In a surprising turn of events, the US Securities and Exchange Commission (SEC) has filed a lawsuit against Coinbase, just hours after taking legal action against Binance. The complaint, which names Coinbase and Coinbase Global as defendants, alleges that the popular exchange has been operating in the US without proper registration as a broker, national securities exchange, and clearing agency since 2019.
The SEC’s filing also targets Coinbase’s Staking Program, claiming that it involves securities. The program includes five stakeable crypto assets, including Ethereum (ETH), Cosmos (ATOM), Solana (SOL), and Tezos (XTZ). Additionally, the lawsuit asserts that several tokens traded on Coinbase, such as SOL, DASH, FLOW, ADA, AXS, FIL, SAND, MATIC, CHZ, ICP, NEAR, VGX, and NEXO, should be classified as securities.
As news of the lawsuit broke, the price of Bitcoin (BTC) experienced a sharp drop, falling to $25,500 in a matter of minutes. This development also had a significant impact on Coinbase’s stock, which saw a 16% pre-market decline.

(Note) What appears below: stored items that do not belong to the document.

| compound | symmetry | case | functional | remark | result | experiment |
|---|---|---|---|---|---|---|
| Sr<sub>2</sub>RhO<sub>2</sub>S<sub>2</sub> | No. 44 | +1% equibiaxial strain in (001) | MACE-MPA-0 (machine-learned potential) | doubtful: it relaxed to a cell whose proportions differ from the given one's by over 8% | average volume per atom 19.6 A^3/atom | - |
| WS2 | P63/mmc | +2% uniaxial strain along [11-20] | GW (G0W0@PBE) | - | computed bandgap energy 1.33 eV | WS2 (layered van der Waals crystal, P63/mmc): band gap 1.4 eV (300 K, ionic liquid-gated ambipolar transistor transfer curves) |
| zinc-blende indium phosphide | - | (001) in-plane biaxial strain of +2%, no out-of-plane cell relaxation | Vashishta (force field) | - | elastic strain energy 9.459 meV atom⁻¹; ⟨σ<sub>∥</sub>⟩ (tension positive) 2.851 GPa | - |
| L12 AuCu3 | Pm-3m | on the lattice of PdCu3 | EAM (force field) | without LO-TO splitting | highest optical phonon frequency at Γ 242 cm-1 | - |
| Na2CaZnF6 | P4/mmm | - | GGA-PBEsol | - | formation energy -2.84 eV/atom | - |
| HfSnSe<sub>4</sub> | No. 82 | - | GGA-PBE | - | average volume per atom 34.6 A^3/atom | - |
| magnesium peroxide | No. 166 | +3.6% shear, axes [1-100] and [0001] | PET-OMAD-S (machine-learned potential) | - | elastic strain energy 2.444 meV atom⁻¹; shear stress τ 2.113 GPa | - |
| HfTi<sub>2</sub>VO<sub>8</sub> | No. 65 | -0.8% equibiaxial strain in (010) | DFT-LDA | doubtful: the average over energy may be far from the value at the Fermi level itself, and can even change the other way | electronic density of states near the Fermi level (within about 0.4 eV) 0.291 states/eV per atom; spin polarization near the Fermi level 73.43 % | - |
| Co<sub>4</sub>B<sub>3</sub> | No. 15 | - | GGA-PBEsol | - | electronic density of states near the Fermi level (within about 0.4 eV) 0.919 states/eV per atom; spin polarization near the Fermi level -19.42 %; largest atomic spin magnetic moment 0.249 μ_B | - |
| Cd6Sb3As | R-3m | - | r²SCAN | - | average volume per atom 29.7 A^3/atom | - |
| tin dioxide | No. 141 | keeping the TiO<sub>2</sub> lattice | GGA-PBE | - | conduction-band effective mass 0.31 m0 | unstrained SnO2 (P42/mnm): electron mass 0.3 m_e (density-of-states) |
| WCoNi<sub>2</sub>Si<sub>8</sub> | No. 99 | - | GGA-PBE | - | average volume per atom 13.8 A^3/atom | - |
| Ta<sub>3</sub>Si<sub>5</sub> | No. 47 | - | PET-OMAD-S (machine-learned potential) | - | average volume per atom 15.1 A^3/atom | - |
| ZnZr2 | I4/mmm | on the lattice of AuZr2 | DFT-LDA | - | ⟨d<sub>NN</sub>⟩ 2.906 Å; ⟨d⟩ from the Zn site to its 12 NNs 3.019 Å | - |
| aluminum antimonide | No. 59 | -1.6% equibiaxial strain in (100) | GGA-PBE | without LO-TO splitting | highest optical phonon frequency at Γ 222 cm-1 | unstrained AlSb (F-43m): highest zone-centre phonon 319 cm⁻¹ (infrared reststrahlen reflectivity) |
| NaFeBO<sub>3</sub> | No. 15 | - | PBE+U | - | lattice parameter a 5.060 Å; cell parameter along the b axis 9.019 Å; c lattice constant 5.760 Å; interaxial angle β in the conventional cell 97.70 deg | - |
| Y<sub>2</sub>AuAgSb<sub>4</sub> | No. 115 | - | PET-OMat-S (machine-learned potential) | - | G<sub>H</sub> 30.50 GPa; Hill Young's modulus E<sub>H</sub> 79.51 GPa; elastic stiffness constant C<sub>11</sub> 107.7 GPa; elastic stiffness constant C<sub>12</sub> 56.02 GPa; elastic stiffness constant C<sub>13</sub> 47.85 GPa; elastic stiffness constant C<sub>33</sub> 91.38 GPa | - |
| HfVO4 | Pc | -3% biaxial strain in the (001) plane | SCAN | - | net magnetic moment μ 0.17 μB/atom | - |
| cubic zinc selenide | - | -2% axial strain in the [111] direction | Stillinger-Weber (force field) | - | elastic strain energy 2.186 meV atom⁻¹; tension-positive uniaxial stress -1.521 GPa | - |
| LaVZn<sub>2</sub> | No. 123 | - | r²SCAN | not the ground state; doubtful | electronic density of states near the Fermi level (within about 0.2 eV) 0.679 states/eV per atom | - |
| Sc<sub>5</sub>AlN<sub>6</sub> | No. 12 | - | r²SCAN | - | conduction-band effective mass 0.26 m0 | - |
| ScMnSi | No. 189 | NM calculation | GGA-PBEsol | - | lattice parameter a 6.660 Å; c lattice constant 3.370 Å; mass density 4.925 g/cm^3; ⟨d<sub>NN</sub>⟩ 2.504 Å | ScMnSi (Fe2P type, P-62m): a = 6.551, c = 3.861 Å (X-ray diffraction), density 4.44 g/cm³ (X-ray density, X-ray diffraction) |
| CoNi<sub>2</sub>Cu<sub>3</sub>Sn<sub>2</sub> | No. 6 | - | MACE-MPA-0 (machine-learned potential) | - | B<sub>0</sub> 138 GPa | - |
| CdBeSSe | No. 25 | - | PET-MAD-S 1.6 (machine-learned potential) | - | G<sub>H</sub> 30.63 GPa; Hill Young's modulus E<sub>H</sub> 79.90 GPa; VRH Poisson's ratio 0.304; longitudinal wave velocity of the polycrystalline aggregate 4.840 km s⁻¹; S-wave velocity of the polycrystalline material 2.568 km s⁻¹; elastic-constant Debye temperature T<sub>D</sub> 310.8 K | - |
First-principles data

| compound | space group | case | method | remark | result | observed |
|---|---|---|---|---|---|---|
| graphite (C) | P6_3/mmc | +0.75% uniaxial strain along [1-100] | rVV10 | - | average volume per atom 8.9 Å³ per atom | unstrained C (P63/mmc): volume 8.82 Å³/atom (diffraction) |
| CdSnO3 | R32 | - | SevenNet-l3i5 (machine-learned potential) | - | heat of formation -1.39 eV atom⁻¹ | - |
| MoVS2Se2 | P-6m2 | - | LDA | - | net spin moment 0.06 μ_B/atom | - |
| NbMoIr2Co4 | Amm2 | - | SevenNet-0 (machine-learned potential) | - | bulk modulus K 224 GPa | - |
| Ti4AuAsN2 | P-6m2 | - | r2SCAN | - | heat of formation -1.33 eV atom⁻¹ | - |
| 6H-ZnS | - | +2% biaxial strain in the (10-10) plane, other dimensions held | r2SCAN | - | theoretical bandgap energy 2.49 eV | unstrained ZnS (6H, P63mc): band gap 3.84 eV |
| PdNi2InSb | P3m1 | +3% biaxial strain in the (0001) plane | HSE06 | - | theoretical bandgap energy 0.00 eV | - |
| Mo4ZrSTe9 | Cm | - | LDA | - | near-Fermi-level density of states (DOS, window half-width ≈ 0.4 eV) 0.393 states/eV per atom | - |
| NiPt | P2/m | +1% uniaxial strain along [001] | PBEsol | - | maximum first-shell bond length around platinum 2.771 Å; average transverse strain -0.296 % | - |
| Gd2CN2O2 | P-3m1 | -0.75% biaxial strain in the (0001) plane | PBEsol+U | - | net spin moment 2.00 μ_B/atom | - |
| TaAs2 | C2/m | -1.5% uniaxial strain along [010] | PBEsol | - | average volume per atom 17.5 Å³ per atom | - |
| Rh7Tl | Fm-3m | - | HSE06 | - | bulk modulus K 250 GPa | - |
| Ti5Sn | Cmmm | - | r2SCAN+SOC | doubtful: the average over energy may be far from the value at the Fermi level itself, and can even change the other way | near-Fermi-level density of states (DOS, window half-width ≈ 0.2 eV) 1.058 states/eV per atom | - |
| Zr2CoNiSi2 | C2/m | +1.5% uniaxial strain along [100], other dimensions held | HSE06 | - | near-Fermi-level density of states (DOS, window half-width ≈ 0.2 eV) 0.375 states/eV per atom; E(ε) − E(0) 3.394 meV atom⁻¹; uniaxial stress (+ tensile, − compressive) 4.902 GPa | - |
| CsSrBi | P4/nmm | at 3 GPa | mBJ | - | average electron effective mass 0.25 m₀ | - |
| Mg4La2AuAg | Amm2 | +1.2% biaxial strain in the (010) plane | PET-MAD-S 1.6 (machine-learned potential) | - | average volume per atom 24.9 Å³ per atom | - |
| SrNb2O6 | Pbcn | on the lattice of CaNb2O6 | PBEsol | - | average electron effective mass 2.76 m₀ | - |
| Co8BC3 | C2/m | no spin | HSE12 | - | theoretical bandgap energy 0.00 eV | - |
| MgAgGaTe3 | Cm | - | GW (G0W0 from r2SCAN) | - | theoretical bandgap energy 1.24 eV | - |
| GaSiSbN4 | R3 | - | PBEsol | - | average volume per atom 17.1 Å³ per atom | - |
| C5H5FIN | P2_1/m | at 3 GPa | rVV10 | - | average volume per atom 11.2 Å³ per atom | - |
| TiVHf2S8 | P-3m1 | - | PBEsol+SOC | - | net spin moment 0.08 μ_B/atom | - |
| B2 PdAl | Pm-3m | +1% uniaxial strain along [111], other dimensions held | r2SCAN+rVV10 | - | near-Fermi-level density of states (DOS, window half-width ≈ 0.2 eV) 0.300 states/eV per atom; avg. Fermi velocity v_F 10.98 10⁵ m/s; E(ε) − E(0) 1.282 meV atom⁻¹; uniaxial stress (+ tensile, − compressive) 2.967 GPa | - |
| Rb2SBr4 | I4/mmm | +1.5% shear strain between [100] and [001] | LDA | doubtful | hole effective mass m_h* harmonically averaged over directions 6.724 m₀ | - |
| LaNiSnGe2 | I4mm | - | SevenNet-l3i5 (machine-learned potential) | - | lowest Γ-point phonon frequency excluding acoustic modes (imaginary reported as negative) 58.21 1/cm | - |
| HfRh4Cu2Si | P4/mmm | - | optB88-vdW | - | heat of formation -0.57 eV atom⁻¹ | - |
| SnGe2STe2 | P-3m1 | at 3 GPa | PET-MAD-S 1.6 (machine-learned potential) | - | average volume per atom 24.6 Å³ per atom | - |
| KCN | R3m | - | r2SCAN | - | average electron effective mass 0.93 m₀ | - |
| C16Cl8N2 | P-1 | - | HSE06+D3(BJ) | doubtful | hole effective mass m_h* harmonically averaged over directions 5.030 m₀ | - |
| Ag2GeSTe2 | Cmc2_1 | +1.6% uniaxial strain along [100], other dimensions held | PBEsol | - | power reflection coefficient at 589 nm 29.58 %; refractive index n (λ = 589 nm) 2.895; extinction coefficient at 589 nm 1.128; refractive index n (λ = 193 nm) 1.541; extinction coefficient at 193 nm 1.936 | - |
| Ca2CrO4 | I4/mmm | +3% shear strain between [110] and [001] | PBEsol | - | theoretical bandgap energy 0.00 eV | - |
| Ga5Sb3N5As3 | Pm | - | PBEsol | - | heat of formation 0.17 eV atom⁻¹ | - |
DFT results

crystal, symmetry, system, experiment, theory, remark, result
CaRh3Ga2, #191, fixed LaRh3Ga2 cell, -, DFT (PBEsol), -, "Drude plasma energy (mean over directions) 5.162 eV; Drude plasma energy (in the basal plane) 3.417 eV; Drude plasma energy (along c) 7.521 eV; resistivity times mean free path, ρλ (mean over directions) 11.67 10⁻¹⁶ Ω m²; resistivity times mean free path, ρλ (in the basal plane) 21.02 10⁻¹⁶ Ω m²; resistivity times mean free path, ρλ (along c) 6.174 10⁻¹⁶ Ω m²"
TaWSi2As2, P4mm, -, -, hybrid DFT (HSE06), -, formation energy -0.37 eV per atom
Li2InAlTe4, I-4, -, -, hybrid DFT (HSE06), -, highest zone-centre vibration of the computed cell 326.9 cm⁻¹
CsCl-type MnPd, -, biaxially strained by +2.4% in the (001) plane, unstrained MnPd (Pm-3m): volume = 15.63 Å³/atom (diffraction), DFT (r2SCAN), not the ground state, volume 15.1 Å³ per atom
Ni3Sb, #221, -, Ni3Sb (Pmmn): volume = 13.02 Å³/atom (diffraction), r²SCAN+rVV10, -, volume 12.4 Å³ per atom
C40 CrSi2, #180, -, -, MACE-MPA-0 (machine-learned potential), -, lowest optical phonon at the zone centre (negative if imaginary) 207.1 cm⁻¹
TiAuCuZn, #216, -, -, r²SCAN+SOC, -, formation energy -0.31 eV per atom
beta-Ga2Se3, -, -, Ga2Se3 (F-43m): refractive index = 2.7 (Wemple-DiDomenico fit to the index from reflectance below the gap); Ga2Se3 (phase not stated): electronic permittivity = 8.9, DFT (r2SCAN), -, lowest optical phonon at the zone centre (negative if imaginary) 55.57 cm⁻¹; mean electronic relative permittivity 6.960; long-wavelength refractive index (mean over directions) 2.638
H2GaBr5, P1, -, -, rev-vdW-DF2, doubtful: it includes the strain energy of another functional's geometry, formation energy -0.69 eV per atom
Sr4MgZnAl2In4, P1, -, -, hybrid DFT (HSE06), -, density of states within about 0.4 eV of the Fermi level 0.337 states/eV per atom; energy of mixing from Sr2MgAlIn2 and Sr2ZnAlIn2 in the Cm structure 2.628 meV/atom
Hf2Au3Zn, #99, -, -, r²SCAN+D3(BJ), -, density of states within about 0.2 eV of the Fermi level 0.651 states/eV per atom
Ti3Co, #71, +3% shear deformation between [100] and [001], -, DFT (PBEsol), -, density of states within about 0.2 eV of the Fermi level 1.191 states/eV per atom; mean Fermi velocity 2.414 10⁵ m/s; energy relative to the unstrained cell 2.683 meV/atom; shear stress 1.990 GPa
BaAlInSe2Te2, #40, -, -, r²SCAN+D3(BJ)-ATM, -, formation energy -1.17 eV per atom
In5GaS8, I-4, -1% uniaxial strain along [110], -, r²SCAN+D3(BJ)-ATM, -, volume 22.9 Å³ per atom
Mg2CdZnTe4, P3m1, -, -, DFT (PBEsol), -, formation energy -0.59 eV per atom
MgCuP, P4/nmm, -, -, DFT (PBEsol), -, bulk modulus 101 GPa
B5N4As, I-4, -, -, PET-MAD-S 1.6+D3(BJ) (machine-learned potential), -, bulk modulus 279 GPa
SrInSn, #186, fixed SrHgSn cell, -, DFT (r2SCAN), -, density of states within about 0.2 eV of the Fermi level 0.723 states/eV per atom
rock-salt InAs, Fm-3m, -, -, rev-vdW-DF2, -, density of states within about 0.4 eV of the Fermi level 0.542 states/eV per atom
NbIrCo2, #123, biaxially strained by -1.6% in the (110) plane, -, DFT (r2SCAN), -, volume 12.6 Å³ per atom
Si3C, #12, biaxially strained by +0.75% in the (001) plane, -, PET-OMat-S (machine-learned potential), -, lowest optical phonon at the zone centre (negative if imaginary) 96.06 cm⁻¹
SrC6, R-3m, -, -, PET-OMat-S (machine-learned potential), -, lowest optical phonon at the zone centre (negative if imaginary) 142.5 cm⁻¹
Fe3Ni4Ga, P4/mmm, -, -, DFT (PBEsol), -, transverse speed of sound in a polycrystal 3.088 km/s; elastic Debye temperature 462.3 K
Rh3Pt6Zn2Cd, #12, -, -, HSEsol, -, calculated band gap 0.00 eV
WSi5C6, #156, -, -, PET-OMat-S (machine-learned potential), -, lowest optical phonon at the zone centre (negative if imaginary) 74.16 cm⁻¹
Cs2KNb3O9, P3m1, -, -, DFT (PBEsol), -, highest zone-centre vibration of the computed cell 826.7 cm⁻¹
Hf2TiSe6, #164, -, -, HSE06+D3(BJ), -, formation energy -1.43 eV per atom
Sr8RuPt3, #221, -, -, MACE-MPA-0 (machine-learned potential), -, shear modulus (Hill average) 13.08 GPa; Young's modulus (Hill average) 34.40 GPa; elastic constant C11 72.37 GPa; elastic constant C12 10.17 GPa; elastic constant C44 6.67 GPa; Poisson's ratio (Hill average) 0.315
TiMoCN, #99, -, -, SOGGA, -, volume 9.7 Å³ per atom
Li2CaOS, P4/mmm, -, -, hybrid DFT (HSE06), -, calculated band gap 4.15 eV
KZn4P2As, #123, -, -, PBEsol+SOC, without LO-TO splitting, highest zone-center phonon frequency 309 cm⁻¹
Pb4SSe2Te, #10, biaxially strained by +0.8% in the (001) plane, -, DFT (PBEsol), -, volume 29.2 Å³ per atom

SEC Chairman Gary Gensler commented on the lawsuit, emphasizing that Coinbase’s alleged failures have deprived investors of essential protections against fraud and manipulation. Gensler highlighted the importance of regulatory oversight, including disclosure requirements, safeguards against conflicts of interest, and routine inspections by the SEC.
However, the SEC’s legal action against Coinbase has raised questions within the crypto community. Critics wonder how the exchange could have operated without registration, especially considering that the SEC approved Coinbase’s public listing in April 2021. Some argue that the lawsuit may be an overreach by the SEC, seeking to assert control over other regulatory bodies rather than prioritizing investor protection.
This lawsuit follows closely after the SEC’s case against Binance and its CEO, Changpeng Zhao, which alleged securities law violations and the improper handling of user funds. Binance has firmly denied these allegations, suggesting that the SEC’s actions are motivated more by a desire for power than genuine concern for investor welfare. The legal battle between regulators and crypto exchanges continues, leaving many to question the future landscape of the cryptocurrency industry.